At the Anode (Oxidation):

• If the anion is a halide (Cl⁻, Br⁻, I⁻, but not F⁻), the halogen is produced. (E.g., $2C{l}^{-}\to C{l}_2+2e^{-}$).
• If the anion is a non-halide (e.g., SO₄²⁻, NO₃⁻), or if the halide is very dilute, oxygen is produced from the oxidation of water: $2H_{2}O(l)\to O_2(g)+4H^{+}(aq)+4e^{-}$.

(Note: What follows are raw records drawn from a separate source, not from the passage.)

DFT results

r²SCAN predicts that a neutral Ta interstitial in AlTa (P6<sub>3</sub>/mmc, no. 194) (36-atom supercell, Ta-rich conditions) (remark: doubtful) has a defect formation energy of 3.87 eV.
r2SCAN+SOC gives a neutral In interstitial in In5Ga3As5Sb3 (Cm) (48-atom cell, from the pure elements) (remark: doubtful: it includes the strain energy of another functional's geometry) a defect formation energy of 2.17 eV.
PET-MAD-S 1.6+D3(BJ) (machine-learned potential) gives a neutral Ag interstitial in GaAg<sub>2</sub>ScS<sub>4</sub> (I-4, no. 82) (32-atom simulation cell, with respect to the elemental phases) a defect formation energy of 1.04 eV.
r²SCAN gives a neutral vacancy on the Y sublattice (next to 4 Bi and 2 Sb) in Y<sub>4</sub>SbBi<sub>3</sub> (P2/c, no. 13) (32-atom simulation cell, with respect to the elemental phases) a defect formation energy of 4.63 eV.
PET-OMat-S (machine-learned potential) gives a neutral Se interstitial in ZrYPSe (R3m, no. 160) (28-atom simulation cell, with respect to the elemental phases) a defect formation energy of 2.49 eV.
r²SCAN gives a neutral vacancy on the Au sublattice in AuNi<sub>3</sub>La<sub>2</sub>As<sub>4</sub> (P-4m2, no. 115) (40-atom simulation cell, with respect to the elemental phases) a defect formation energy of -0.28 eV.
GGA-PBEsol gives neutral antisite Sn on the Pt sublattice (site 2 of 3) in Sn<sub>3</sub>Pt<sub>4</sub>MgCa<sub>2</sub> (P-4m2, no. 115) (30-atom simulation cell, with respect to the elemental phases) a defect formation energy of 1.16 eV.
r²SCAN predicts that a neutral Pd-on-Te antisite (next to 1 Pd, 2 Pt and 1 Se) in PtPdTe2Se2 (Pc) (24-atom cell, from the pure elements) (remark: doubtful) has a defect formation energy of 0.48 eV.
MACE-MPA-0 (machine-learned potential) predicts that a neutral vacancy on the Pt sublattice (site 4 of 4) in NiPt<sub>9</sub>Mg<sub>2</sub> (P4/mmm, no. 123) (48-atom simulation cell, with respect to the elemental phases) has a defect formation energy of 1.55 eV.
TM predicts that a neutral Re interstitial in ReAcMgO<sub>6</sub> (P312, no. 149) (27-atom simulation cell, with respect to the elemental phases) (remark: doubtful: it includes the strain energy of another functional's geometry) has a defect formation energy of 1.82 eV.
AM05 gives a neutral La interstitial in Zn<sub>2</sub>Pt<sub>3</sub>La<sub>2</sub> (P2<sub>1</sub>/m, no. 11) (28-atom simulation cell, with respect to the elemental phases) (remark: doubtful: it includes the strain energy of another functional's geometry) a defect formation energy of 2.99 eV.
r2SCAN+SOC gives a neutral vacancy on the S sublattice (next to 4 Zn) in Zn<sub>3</sub>CdMg<sub>2</sub>S<sub>6</sub> (Cm, no. 8) (24-atom simulation cell, with respect to the elemental phases) a defect formation energy of 4.28 eV.
r²SCAN predicts that a neutral Ba vacancy in BaNi2Cu3 (Cmcm) (24-atom cell, from the pure elements) has a defect formation energy of 2.51 eV.
vdW-DF-cx gives a neutral vacancy on the Y sublattice in GaYSe<sub>2</sub> (R-3m, no. 166) (28-atom simulation cell, with respect to the elemental phases) (remark: doubtful: it includes the strain energy of another functional's geometry) a defect formation energy of 6.56 eV.
rev-vdW-DF2 gives a neutral vacancy on the Al sublattice (site 6 of 9) in Al<sub>3</sub>NiPt (P3m1, no. 156) (45-atom simulation cell, with respect to the elemental phases) (remark: doubtful: it includes the strain energy of another functional's geometry) a defect formation energy of 2.53 eV.
r²SCAN predicts that neutral antisite Sn on the Cl sublattice in rubidium tin trichloride (R-3, no. 148) (30-atom simulation cell, with respect to the elemental phases) has a defect formation energy of 4.55 eV.
HSE gives a neutral H interstitial defect in Ga<sub>2</sub>CuTe<sub>4</sub> (I-42m, no. 121) (35-atom simulation cell, with respect to the elemental phases) (remark: doubtful: it includes the strain energy of another functional's geometry) a defect formation energy of 0.26 eV.
MACE-MPA-0 (machine-learned potential) gives a neutral vacancy on the As sublattice (site 3 of 5) in Al<sub>6</sub>GaP<sub>2</sub>As<sub>5</sub> (R3m, no. 160) (42-atom simulation cell, with respect to the elemental phases) a defect formation energy of 3.33 eV.
rVV10 predicts that a neutral vacancy on the Cl sublattice in Y<sub>2</sub>GeCl<sub>2</sub> (R-3m, no. 166) (35-atom simulation cell, with respect to the elemental phases) has a defect formation energy of 4.44 eV.
GGA-PBEsol gives a neutral Ge vacancy (site 2 of 2) in 4H-GeC (P63mc) (32-atom cell, C-rich) a defect formation energy of 7.14 eV.
GGA-PBEsol gives neutral antisite Ni on the Co sublattice (site 2 of 2) in NiCo<sub>2</sub>W (I-4m2, no. 119) (36-atom simulation cell, with respect to the elemental phases) a defect formation energy of -0.12 eV.
GGA-PBEsol gives a neutral W vacancy in MgZn2WO6 (R3) (40-atom cell, from the pure elements) a defect formation energy of 16.93 eV.
HSE predicts that neutral antisite Ti on the In sublattice in SnInTi<sub>4</sub>C<sub>2</sub> (P-6m2, no. 187) (32-atom simulation cell, with respect to the elemental phases) (remark: doubtful: it includes the strain energy of another functional's geometry) has a defect formation energy of 1.41 eV.
LDA gives a neutral vacancy on the Ca sublattice in PdCa<sub>2</sub>H<sub>4</sub> (I4/mmm, no. 139) (35-atom simulation cell, with respect to the elemental phases) (remark: doubtful: it includes the strain energy of another functional's geometry) a defect formation energy of 6.21 eV.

Example Calculation (Aqueous): A current is passed through concentrated aqueous sodium chloride. The cathode product is hydrogen gas. Using a current of 1.0 A for 9650 seconds, what volume of $H_2(g)$ would be produced at room temperature and pressure (RTP)? Step 1: Charge. $Q=1.0\text{ A}\times 9650\text{ s}=9650\text{ C}$. Step 2: Moles of electrons. $n_e=9650/96500=0.10\text{ mol}$. Step 3: Use the cathode half-equation for water. $2H_{2}O+2e^{-}\to H_2+2O{H}^{-}$. The mole ratio of $H_2$ to $e^{-}$ is 1:2. *Step 4: Moles of $H_2$.* $n_{H_2}=0.10/2=0.050\text{ mol}$. Step 5: Volume at RTP. Volume = moles $\times$ molar volume ($24{\text{ dm}}^3{\text{ mol}}^{-1}$ at RTP). Volume = $0.050\times 24=1.2{\text{ dm}}^3$.

Common Pitfalls

1. Incorrect Time Conversion: The formula $Q=It$ requires time in seconds. Forgetting to convert minutes or hours into seconds is a frequent error. Always check your units first.
2. Misapplying the Faraday Constant: The constant $F$ is used to find moles of electrons, not moles of the product. You must always go through the intermediate step of calculating $n_e$ before applying the half-equation stoichiometry.
3. Ignoring the State of the Electrolyte: Attempting to calculate the mass of a reactive metal like sodium from the electrolysis of its aqueous solution will lead to an incorrect answer, as hydrogen, not sodium, is produced at the cathode. Always confirm whether the electrolyte is molten or aqueous and predict the products correctly before starting calculations.
4. Mishandling Half-Equation Ratios in Anode Calculations: For anode reactions like the oxidation of water to oxygen ($4e^{-}$ per $O_2$ molecule), using an incorrect electron-to-product ratio will throw off the final mass or volume. Write the balanced half-equation every time to ensure you have the correct stoichiometric factor.

Summary

• The total charge passed in an electrolytic cell is calculated using $Q=I\times t$, where time must be in seconds.
• The Faraday constant (F ≈ 96,500 C mol⁻¹) converts charge in coulombs to moles of electrons: $n_e=Q/F$.
• The mass of substance deposited or liberated is found by combining the moles of electrons with the stoichiometry of the relevant electrode half-equation.
• For aqueous solutions, product prediction relies on electrode potential data: less reactive metals deposit at the cathode, while halides (except fluoride) oxidize at the anode.
• A systematic, three-step approach solves all problems: 1) Calculate Q, 2) Calculate $n_e$, 3) Use half-equation ratios to find moles and then mass or volume of product.